## What to do
Each line of the data below from the one holding "structures) | -0.15 |" to the one holding "(001)-oriented AgZn₄ surface", inclusive, is to be reproduced exactly; no other line belongs in the answer.

Collected data:
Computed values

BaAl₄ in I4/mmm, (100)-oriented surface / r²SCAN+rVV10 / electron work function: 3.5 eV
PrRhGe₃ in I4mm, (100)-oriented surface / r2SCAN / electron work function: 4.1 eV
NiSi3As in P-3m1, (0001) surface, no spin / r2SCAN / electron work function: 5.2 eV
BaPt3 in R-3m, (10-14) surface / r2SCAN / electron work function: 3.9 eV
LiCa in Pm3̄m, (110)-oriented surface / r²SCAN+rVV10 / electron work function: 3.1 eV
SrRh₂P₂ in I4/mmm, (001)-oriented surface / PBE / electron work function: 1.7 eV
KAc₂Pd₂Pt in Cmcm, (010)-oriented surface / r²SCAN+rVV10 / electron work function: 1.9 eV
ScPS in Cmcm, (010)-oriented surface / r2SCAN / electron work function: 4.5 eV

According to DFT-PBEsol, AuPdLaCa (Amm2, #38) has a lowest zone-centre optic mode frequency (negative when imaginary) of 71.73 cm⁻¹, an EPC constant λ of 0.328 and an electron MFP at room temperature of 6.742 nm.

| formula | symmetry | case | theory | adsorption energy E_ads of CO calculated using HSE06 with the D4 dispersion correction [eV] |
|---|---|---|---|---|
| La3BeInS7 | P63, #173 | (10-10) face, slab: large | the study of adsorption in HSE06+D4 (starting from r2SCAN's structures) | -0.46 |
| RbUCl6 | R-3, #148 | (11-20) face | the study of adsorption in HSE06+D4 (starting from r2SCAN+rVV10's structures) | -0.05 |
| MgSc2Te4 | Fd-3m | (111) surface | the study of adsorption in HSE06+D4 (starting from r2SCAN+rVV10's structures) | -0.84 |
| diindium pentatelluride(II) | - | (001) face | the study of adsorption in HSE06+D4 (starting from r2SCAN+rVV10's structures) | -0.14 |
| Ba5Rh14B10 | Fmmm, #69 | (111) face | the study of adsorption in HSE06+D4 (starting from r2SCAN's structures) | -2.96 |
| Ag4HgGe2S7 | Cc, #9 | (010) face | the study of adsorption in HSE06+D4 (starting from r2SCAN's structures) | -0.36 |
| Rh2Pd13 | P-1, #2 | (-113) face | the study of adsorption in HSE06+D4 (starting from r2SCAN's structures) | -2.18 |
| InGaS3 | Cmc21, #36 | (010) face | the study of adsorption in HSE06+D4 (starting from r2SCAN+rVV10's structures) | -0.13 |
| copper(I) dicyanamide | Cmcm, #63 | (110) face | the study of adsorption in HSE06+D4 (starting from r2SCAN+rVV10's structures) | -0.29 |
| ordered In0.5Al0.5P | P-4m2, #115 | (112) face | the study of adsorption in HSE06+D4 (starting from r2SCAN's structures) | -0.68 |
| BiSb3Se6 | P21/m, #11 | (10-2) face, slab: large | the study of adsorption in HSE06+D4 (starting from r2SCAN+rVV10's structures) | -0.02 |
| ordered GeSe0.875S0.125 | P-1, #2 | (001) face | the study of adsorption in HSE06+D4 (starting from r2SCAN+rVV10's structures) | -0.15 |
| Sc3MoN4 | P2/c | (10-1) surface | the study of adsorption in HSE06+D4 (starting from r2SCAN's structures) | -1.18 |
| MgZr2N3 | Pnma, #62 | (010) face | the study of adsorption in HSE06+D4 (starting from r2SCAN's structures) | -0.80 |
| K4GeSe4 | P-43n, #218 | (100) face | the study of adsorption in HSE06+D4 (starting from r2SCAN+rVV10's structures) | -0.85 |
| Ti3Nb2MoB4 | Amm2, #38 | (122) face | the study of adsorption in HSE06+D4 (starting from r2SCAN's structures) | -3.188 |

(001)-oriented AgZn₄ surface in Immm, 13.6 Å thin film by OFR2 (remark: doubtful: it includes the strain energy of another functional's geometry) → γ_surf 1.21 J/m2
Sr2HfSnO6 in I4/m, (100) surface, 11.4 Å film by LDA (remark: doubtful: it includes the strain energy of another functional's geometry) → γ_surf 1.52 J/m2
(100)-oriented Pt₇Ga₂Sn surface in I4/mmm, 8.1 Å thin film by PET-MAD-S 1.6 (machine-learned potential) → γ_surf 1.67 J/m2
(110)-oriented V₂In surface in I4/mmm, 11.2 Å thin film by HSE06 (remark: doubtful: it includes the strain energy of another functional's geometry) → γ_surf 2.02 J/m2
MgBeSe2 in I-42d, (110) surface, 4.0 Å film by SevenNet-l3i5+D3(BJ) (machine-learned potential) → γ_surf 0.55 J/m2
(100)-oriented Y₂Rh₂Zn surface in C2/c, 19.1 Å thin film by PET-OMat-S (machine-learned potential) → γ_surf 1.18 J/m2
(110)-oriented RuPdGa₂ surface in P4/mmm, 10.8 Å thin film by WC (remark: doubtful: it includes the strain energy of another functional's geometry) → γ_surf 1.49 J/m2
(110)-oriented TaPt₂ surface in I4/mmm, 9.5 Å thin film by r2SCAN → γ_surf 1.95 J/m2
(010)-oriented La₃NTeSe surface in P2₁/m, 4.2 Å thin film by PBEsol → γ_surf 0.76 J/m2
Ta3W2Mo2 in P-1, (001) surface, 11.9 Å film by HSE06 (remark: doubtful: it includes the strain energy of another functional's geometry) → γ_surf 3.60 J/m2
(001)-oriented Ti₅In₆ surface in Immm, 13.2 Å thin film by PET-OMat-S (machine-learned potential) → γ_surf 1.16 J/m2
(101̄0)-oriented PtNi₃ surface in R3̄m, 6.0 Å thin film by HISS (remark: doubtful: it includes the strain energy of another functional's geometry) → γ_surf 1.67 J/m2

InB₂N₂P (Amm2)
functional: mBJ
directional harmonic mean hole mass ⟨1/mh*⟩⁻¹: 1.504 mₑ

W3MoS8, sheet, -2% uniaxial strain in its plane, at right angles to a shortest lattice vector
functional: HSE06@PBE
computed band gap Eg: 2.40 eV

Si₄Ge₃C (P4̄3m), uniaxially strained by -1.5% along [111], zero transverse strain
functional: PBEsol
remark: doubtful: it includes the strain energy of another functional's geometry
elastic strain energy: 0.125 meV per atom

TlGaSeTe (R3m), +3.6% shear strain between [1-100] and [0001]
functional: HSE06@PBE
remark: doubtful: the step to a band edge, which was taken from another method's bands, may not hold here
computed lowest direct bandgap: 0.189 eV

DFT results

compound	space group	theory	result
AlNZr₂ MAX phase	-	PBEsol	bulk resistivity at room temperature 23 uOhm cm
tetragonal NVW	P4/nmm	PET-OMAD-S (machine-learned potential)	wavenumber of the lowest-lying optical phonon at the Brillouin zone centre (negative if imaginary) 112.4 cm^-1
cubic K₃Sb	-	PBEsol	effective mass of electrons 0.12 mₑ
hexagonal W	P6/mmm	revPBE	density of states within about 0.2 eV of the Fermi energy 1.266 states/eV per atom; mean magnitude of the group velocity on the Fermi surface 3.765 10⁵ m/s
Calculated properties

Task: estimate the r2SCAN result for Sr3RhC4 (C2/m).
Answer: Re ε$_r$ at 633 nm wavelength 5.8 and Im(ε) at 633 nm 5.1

* * *

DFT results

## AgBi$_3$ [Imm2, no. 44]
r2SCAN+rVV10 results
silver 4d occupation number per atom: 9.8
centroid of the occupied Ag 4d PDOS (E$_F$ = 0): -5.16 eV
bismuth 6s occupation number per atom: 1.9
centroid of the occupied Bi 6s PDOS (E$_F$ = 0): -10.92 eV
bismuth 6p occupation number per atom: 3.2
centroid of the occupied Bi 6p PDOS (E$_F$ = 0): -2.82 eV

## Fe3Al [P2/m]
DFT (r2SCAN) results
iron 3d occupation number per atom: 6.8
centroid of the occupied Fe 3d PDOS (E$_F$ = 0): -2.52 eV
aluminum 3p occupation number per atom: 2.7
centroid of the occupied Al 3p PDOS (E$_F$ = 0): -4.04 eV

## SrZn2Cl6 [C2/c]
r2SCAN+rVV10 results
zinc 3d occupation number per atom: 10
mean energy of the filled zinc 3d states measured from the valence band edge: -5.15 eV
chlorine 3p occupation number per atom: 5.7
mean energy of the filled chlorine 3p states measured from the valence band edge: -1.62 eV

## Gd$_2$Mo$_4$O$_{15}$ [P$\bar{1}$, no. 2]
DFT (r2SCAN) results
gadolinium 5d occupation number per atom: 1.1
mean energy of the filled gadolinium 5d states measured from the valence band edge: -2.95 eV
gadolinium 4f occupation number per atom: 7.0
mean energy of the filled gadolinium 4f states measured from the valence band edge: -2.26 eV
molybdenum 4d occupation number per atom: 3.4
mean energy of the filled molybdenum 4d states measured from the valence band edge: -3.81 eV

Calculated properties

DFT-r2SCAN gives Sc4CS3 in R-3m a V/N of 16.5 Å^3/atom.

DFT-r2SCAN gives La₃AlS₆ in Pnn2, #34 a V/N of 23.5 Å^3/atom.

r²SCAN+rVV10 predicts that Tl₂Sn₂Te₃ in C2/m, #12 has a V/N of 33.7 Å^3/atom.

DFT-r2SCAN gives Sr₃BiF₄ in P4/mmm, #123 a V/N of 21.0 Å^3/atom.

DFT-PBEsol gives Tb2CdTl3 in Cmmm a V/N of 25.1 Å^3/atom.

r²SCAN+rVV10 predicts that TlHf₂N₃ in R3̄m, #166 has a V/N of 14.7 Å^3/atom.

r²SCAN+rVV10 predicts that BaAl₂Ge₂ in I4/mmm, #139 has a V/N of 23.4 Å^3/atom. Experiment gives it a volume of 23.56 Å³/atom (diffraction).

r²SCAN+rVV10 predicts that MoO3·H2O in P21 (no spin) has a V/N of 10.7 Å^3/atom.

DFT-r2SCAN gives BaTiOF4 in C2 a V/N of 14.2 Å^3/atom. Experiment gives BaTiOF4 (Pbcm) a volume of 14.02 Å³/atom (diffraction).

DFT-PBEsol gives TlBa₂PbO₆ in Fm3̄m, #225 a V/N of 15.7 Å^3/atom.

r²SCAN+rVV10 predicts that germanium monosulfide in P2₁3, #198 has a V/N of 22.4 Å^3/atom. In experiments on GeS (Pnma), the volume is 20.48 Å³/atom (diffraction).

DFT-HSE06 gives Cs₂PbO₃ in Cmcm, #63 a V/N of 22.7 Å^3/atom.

## Written answer
| ordered GeSe0.875S0.125 | P-1, #2 | (001) face | the study of adsorption in HSE06+D4 (starting from r2SCAN+rVV10's structures) | -0.15 |
| Sc3MoN4 | P2/c | (10-1) surface | the study of adsorption in HSE06+D4 (starting from r2SCAN's structures) | -1.18 |
| MgZr2N3 | Pnma, #62 | (010) face | the study of adsorption in HSE06+D4 (starting from r2SCAN's structures) | -0.80 |
| K4GeSe4 | P-43n, #218 | (100) face | the study of adsorption in HSE06+D4 (starting from r2SCAN+rVV10's structures) | -0.85 |
| Ti3Nb2MoB4 | Amm2, #38 | (122) face | the study of adsorption in HSE06+D4 (starting from r2SCAN's structures) | -3.188 |

(001)-oriented AgZn₄ surface in Immm, 13.6 Å thin film by OFR2 (remark: doubtful: it includes the strain energy of another functional's geometry) → γ_surf 1.21 J/m2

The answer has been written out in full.